Meta Characters
Character | Description |
---|---|
\a | Match a BELL , \u0007 . |
\A | Match at the beginning of the input. Differs from ^ in that \A will not match after a new line within the input. |
\b , outside of a [Set] | Match if the current position is a word boundary. Boundaries occur at the transitions between word (\w ) and non-word (\W ) characters, with combining marks ignored. For better word boundaries, see ICU Boundary Analysis. |
\b , within a [Set] | Match a BACKSPACE , \u0008 . |
\B | Match if the current position is not a word boundary. |
\cX | Match a control-X character. |
\d | Match any character with the Unicode General Category of Nd (Number, Decimal Digit.). |
\D | Match any character that is not a decimal digit. |
\e | Match an ESCAPE , \u001B . |
\E | Terminates a \Q ... \E quoted sequence. |
\f | Match a FORM FEED , \u000C . |
\G | Match if the current position is at the end of the previous match. |
\n | Match a LINE FEED , \u000A . |
\N{UNICODE CHARACTER NAME} | Match the named character. |
\p{UNICODE PROPERTY NAME} | Match any character with the specified Unicode Property. |
\P{UNICODE PROPERTY NAME} | Match any character not having the specified Unicode Property. |
\Q | Quotes all following characters until \E . |
\r | Match a CARRIAGE RETURN , \u000D . |
\s | Match a white space character.
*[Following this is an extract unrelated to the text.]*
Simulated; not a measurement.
{"formula": "CuAm2(SO4)2(TeO3)2", "space_group": "P-1", "property": "orbital make-up of the electronic states", "method": {"name": "r²SCAN+U (U = 3 eV on Cu), with Löwdin's projections of the states", "program": "our DFT code", "known_error": "In our tests on eleven compounds of Cr to Ni, VASP's U, which acts on other orbitals than our DFT code's, gave the d states 1 to 9 points more of the valence edge, in one made the lowest empty state another band's, and moved the d states' centre up by up to 0.4 eV and the anion's p down by up to 0.6 in the five where those were compared, while another choice of orbitals often changes a share by 10 to 60% of itself."}, "notes": ["Our DFT code projects the states on free atoms' orbitals, made orthogonal by Löwdin's method, and our own script averages over energy, so counts and shares are approximate.", "A shell's centre is the mean energy of the middle 80% of its filled states, over all its element's atoms, and its marks are the means around their 10% and 90% points. Its count includes its share of the bonds, so a formally empty shell has one too.", "What a shell has below the lowest energy that is counted, as in the 2s bands of N, O and F, is left out, so its count can be short.", "Energies are from the valence-band top, and states are counted down to −12 eV, or −17 for Te 5s. A shell may have gaps between its marks, so its centre is a mean and needn't be a level. Weight in a distant band can pull a mark far out, and the centre too.", "The U lowers the filled states of the shell that it acts on and raises the empty ones, so these figures depend on its size.", "In reality the 5f states of Am are much changed by spin–orbit coupling and by correlation, which are left out, so their figures are only a rough guide.", "The shares of the highest filled and the lowest empty state are means over any states that are degenerate with them. Those within 0.3 eV can differ, since a flatter band nearby can outweigh that state.", "The rest of the states lies in shells that aren't named, such as most elements' outer s, or in no orbital, as between the atoms. Most metals' empty p shells aren't projected on, so their neighbours' counts and shares take in part of that weight.", "The d shell of Am is wide enough to take in part of the neighbours' states, so its weight in the filled states can be too high.", "These states are calculated without spin–orbit coupling, which would split Te 5p.", "The remaining notes are on the crystal's structure and ground state.", "Nearly all the compounds of Am from which the hull is built are copies of like elements' compounds, so a missing competing phase is likelier than usual.", "A partly filled 5f shell has several states in r²SCAN, and a calculation can end in one that is up to 0.1 eV per atom above the lowest, with another gap and another ranking of the magnetic orders. In our tests against measurement, r²SCAN bound trivalent americium too weakly, by about 0.8 eV for each Am atom, and tetravalent by 0.4. So it can make americium divalent where it really isn't.", "The ground state's moments on americium are the spins alone, without the orbital moments that spin–orbit coupling brings. In trivalent americium, the usual kind, the orbital moment cancels the spin, so americium may really have no moment.", "r²SCAN puts the filled 5f levels of americium too high and the empty ones too low, so the real gap may be much wider than r²SCAN's, as it was by 1.5 to 2 eV in our tests of three dioxides.", "The ground state's two gaps alone don't show whether spin–orbit coupling has inverted the bands.", "With spin–orbit coupling a gap in r²SCAN+U is usually too narrow, unless the bands are inverted, so it needn't be nearer the real one than the gap without.", "r²SCAN+U can choose the wrong magnetic order, or give one to a crystal that really has none."], "caution": "The crystal's structure or ground state is in some doubt; see the notes after the results.", "structure": {"cell": {"a": 5.234, "b": 8.061, "c": 8.281, "alpha": 61.58, "beta": 74.49, "gamma": 85.39}, "sites": [["Cu", "1a", 0, 0, 0], ["Am", "2i", 0.0676, 0.2514, 0.5175], ["Te", "2i", 0.4917, 0.7324, 0.1505], ["S", "2i", 0.2563, 0.7472, 0.7561], ["O", "2i", 0.1342, 0.7501, 0.9353], ["O", "2i", 0.1441, 0.5893, 0.7465], ["O", "2i", 0.1943, 0.9212, 0.5925], ["O", "2i", 0.2553, 0.9265, 0.1523], ["O", "2i", 0.2667, 0.5623, 0.3868], ["O", "2i", 0.2683, 0.1848, 0.7644], ["O", "2i", 0.4547, 0.2683, 0.2693]], "relaxed_in": "r²SCAN+U (U = 3 eV on Cu)", "starting_structure": "a guess, made by putting other elements into another crystal's structure, with its cell estimated from like compounds, by learned potentials and a fit to DFT's volumes"}, "values": {"filled_shells": {"Cu 3d": {"electrons_per_atom": 9.2, "centre_eV": -4.34, "lower_mark_eV": -6.6, "upper_mark_eV": -2.2}, "Am 6d": {"electrons_per_atom": 1.1, "centre_eV": -5.13, "lower_mark_eV": -8.9, "upper_mark_eV": -2.6}, "Am 5f": {"electrons_per_atom": 6.2, "centre_eV": -0.59, "lower_mark_eV": -2.1, "upper_mark_eV": -0.1}, "Te 5s": {"electrons_per_atom": 1.4, "centre_eV": -9.36, "lower_mark_eV": -11.1, "upper_mark_eV": -2.5}, "Te 5p": {"electrons_per_atom": 1.9, "centre_eV": -5.41, "lower_mark_eV": -7.1, "upper_mark_eV": -2.4}, "S 3p": {"electrons_per_atom": 1.2, "centre_eV": -7.92, "lower_mark_eV": -8.4, "upper_mark_eV": -5.9}, "O 2p": {"electrons_per_atom": 4.9, "centre_eV": -4.31, "lower_mark_eV": -8.0, "upper_mark_eV": -2.2}}, "shares_within_0.3_eV_of_the_valence_band_top_percent": {"Am 5f": 91, "O 2p": 7, "the rest": 1}, "shares_within_0.3_eV_of_the_conduction_band_bottom_percent": {"Am 5f": 89, "O 2p": 6, "Te 5p": 1, "Am 6d": 1, "the rest": 2}, "shares_of_the_highest_filled_state_percent": {"Am 5f": 86, "O 2p": 11, "the rest": 2}, "shares_of_the_lowest_empty_state_percent": {"Am 5f": 90, "O 2p": 4, "Te 5p": 2, "Cu 3d": 1, "Am 6d": 1, "the rest": 2}, "other_spins_edge_below_the_valence_band_top_eV": 1.39, "other_spins_edge_above_the_conduction_band_bottom_eV": 2.39, "top_and_bottom_have_opposite_spins": false}, "ground_state": {"method": "r²SCAN+U", "program": "our DFT code", "energy_above_hull_meV_per_atom": 0, "magnetic_order": "ferrimagnetic", "kind_of_order_is_decided_in_this_method": false}, "notes_on_the_results": {"notes": ["The remaining notes are on the crystal's structure and ground state.", "The magnetic order is undecided, since the lowest states are too close to rank with confidence.", "The gap depends on the order: in r²SCAN+U and on the same k-points, another state, with opposed spins and no net moment, has a gap that is 0.09 eV wider.", "The electrons with a U may settle in several states, and this is the lowest that a search found in this cell."]}, "run_times": {"this_property": ["Our DFT code, r²SCAN+U single point with density of states (21 atoms, 96 k-points, 704-point k-mesh for the density of states, spin-polarised): 5.6 min on 16 vCPUs (AMD EPYC)."]}}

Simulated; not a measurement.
{"formula": "Sc3Rh4Al", "space_group": "R-3m", "property": "relaxed structure and formation energy", "method": {"name": "r²SCAN", "program": "dft", "known_error": "On alloys and other crystals with few anions or none in our tests, it missed measured formation enthalpies by 0.05 eV per atom and volumes by 1.5% on average. Its competing phases and elements may have used one too. Put on one zero, their energies agreed within 0.13 meV per atom in nine of ten, but about one magnetic run in fifty ended in another state."}, "notes": ["A learned potential took the relaxation's first steps, and DFT finished it. No distortion of lower symmetry was looked for, except any that an order of spins or orbitals brings, so the crystal may be unstable against one.", "The hull is built from a list of measured and predicted phases of these elements, in the same method. Most of those were relaxed by a learned potential and then loosely by DFT, which in a few left the potential's cell as it was.", "In our tests the cohesive energies of 22 transition metals missed by 0.4 eV per atom on average, and a compound carries its elements' errors in proportion.", "The states at the Fermi level are averaged over about 0.1 eV.", "A label such as Sc1 counts that element's sites, in the structure's order.", "The formation energy is relative to hcp Sc (ferromagnetic in r²SCAN, unlike the real metal; the moments lower it by about 40 meV per atom), fcc Rh and fcc Al.", "Our list of phases has no other structure of this formula, so none was compared."], "structure": {"cell": {"a": 4.457, "c": 21.842}, "sites": [["Sc", "3a", 0, 0, 0], ["Sc", "6c", 0, 0, 0.2463], ["Rh", "6c", 0, 0, 0.126], ["Rh", "6c", 0, 0, 0.377], ["Al", "3b", 0, 0, 0.5]], "relaxed_in": "r²SCAN", "before_relaxation": {"source": "a calculated one from the Alexandria database", "space_group": "R-3m", "cell": {"a": 4.483, "c": 22.003}, "sites": [["Sc", "3a", 0, 0, 0], ["Sc", "6c", 0, 0, 0.2466], ["Rh", "6c", 0, 0, 0.1261], ["Rh", "6c", 0, 0, 0.3769], ["Al", "3b", 0, 0, 0.5]]}}, "values": {"formation_energy_eV_per_atom": -1.097, "energy_above_hull_meV_per_atom": 21, "cohesive_energy_eV_per_atom": 5.78, "band_gap_eV": 0.0, "states_at_fermi_level_per_eV_per_atom": 0.18, "unenhanced_sommerfeld_coefficient_mJ_per_K2_per_mol_of_atoms": 0.42, "density_g_per_cm3": 7.6, "volume_Å3_per_atom": 15.66, "magnetic_order": "none", "dimensions_of_bonding": 3, "is_polar": false, "nearest_neighbours_Å": {"Sc–Rh": 2.63, "Rh–Al": 2.69}, "neighbours": {"Sc1": "8 Rh (6 at 2.74 and 2 at 2.75 Å) and 6 Sc at 3.20 Å", "Sc2": "8 Rh at 2.63 to 2.85 Å, 3 Al at 3.11 Å and 3 Sc at 3.20 Å", "Rh1": "5 Sc (1 at 2.63, 3 at 2.71 and 1 at 2.75 Å), 3 Al at 2.72 Å and 6 Rh (3 at 3.13 and 3 at 3.14 Å)", "Rh2": "1 Al at 2.69 Å, 7 Sc (6 at 2.74 and 1 at 2.85 Å) and 6 Rh (3 at 3.14 and 3 at 3.20 Å)", "Al": "8 Rh (2 at 2.69 and 6 at 2.72 Å) and 6 Sc at 3.11 Å"}, "lowest_mixture_of_other_formulas": [{"formula": "ScRh", "space_group": "Pm-3m", "share_of_atoms": 0.5, "formation_energy_eV_per_atom": -1.075, "structure_is_from": "the Materials Project"}, {"formula": "ScRh2Al", "space_group": "Fm-3m", "share_of_atoms": 0.5, "formation_energy_eV_per_atom": -1.161, "structure_is_from": "the Materials Project"}], "energy_above_that_mixture_meV_per_atom": 21}, "notes_on_the_results": {"notes": ["The relaxed crystal is itself among the listed phases, one from Alexandria.", "No lower state came from starting with parallel spins.", "It has no gap, as the valence and conduction bands overlap, by at least 0.55 eV."]}, "run_times": {"relaxation_and_ground_state": ["The learned potential PET-MAD, first guess at the structure, which DFT may not use (8 atoms): 11 s on 4 vCPUs (AMD EPYC).", "r²SCAN single point, 5 runs (8 atoms): from 8 s (256 k-points, light settings) to 14 s (864 k-points) on 4 vCPUs (AMD EPYC), summing to 54 s.", "r²SCAN relaxation (8 atoms, 338 k-points, 5 steps): 16 s on 4 vCPUs (AMD EPYC).", "r²SCAN single point with band energies, 3 runs (8 atoms, 392 k-points): from 11 s (bands at 14 k-points) to 21 s (bands at 180 k-points) on 4 vCPUs (AMD EPYC), summing to 47 s.", "r²SCAN single point with band energies (8 atoms, 392 k-points, bands at 663 k-points): 14 s on 16 vCPUs (AMD EPYC).", "Together these used 12 vCPU-minutes."]}}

White space is defined as [\t\n\f\r\p{Z}] . |
\S | Match a non-white space character. |
\t | Match a HORIZONTAL TABULATION , \u0009 . |
\uhhhh | Match the character with the hex value hhhh . |
\Uhhhhhhhh | Match the character with the hex value hhhhhhhh . Exactly eight hex digits must be provided, even though the largest Unicode code point is \U0010ffff . |
\w | Match a word character. Word characters are [\p{Ll}\p{Lu}\p{Lt}\p{Lo}\p{Nd}] . |
\W | Match a non-word character. |
\x{hhhh} | Match the character with hex value hhhh . |
\xhh | Match the character with two digit hex value hh . |
\X | Match a Grapheme Cluster. Partial implementation for ICU 2.4, does not handle Hangul syllables. |
\Z | Match if the current position is at the end of input, but before the final line terminator, if one exists. |
\z | Match if the current position is at the end of input. |
\0nnn | Match the character with octal value nnn . |
\n | Back Reference. Match whatever the nth capturing group matched. n must be > 1 and < total number of capture groups in the pattern. |
[pattern] | Match any one character from the set. See UnicodeSet for a full description of what may appear in the pattern. |
. | Match any character. |
^ | Match at the beginning of a line. |
$ | Match at the end of a line. |
\ | Quotes the following character. Characters that must be quoted to be treated as literals are * ? + [ ( ) { } ^ $ |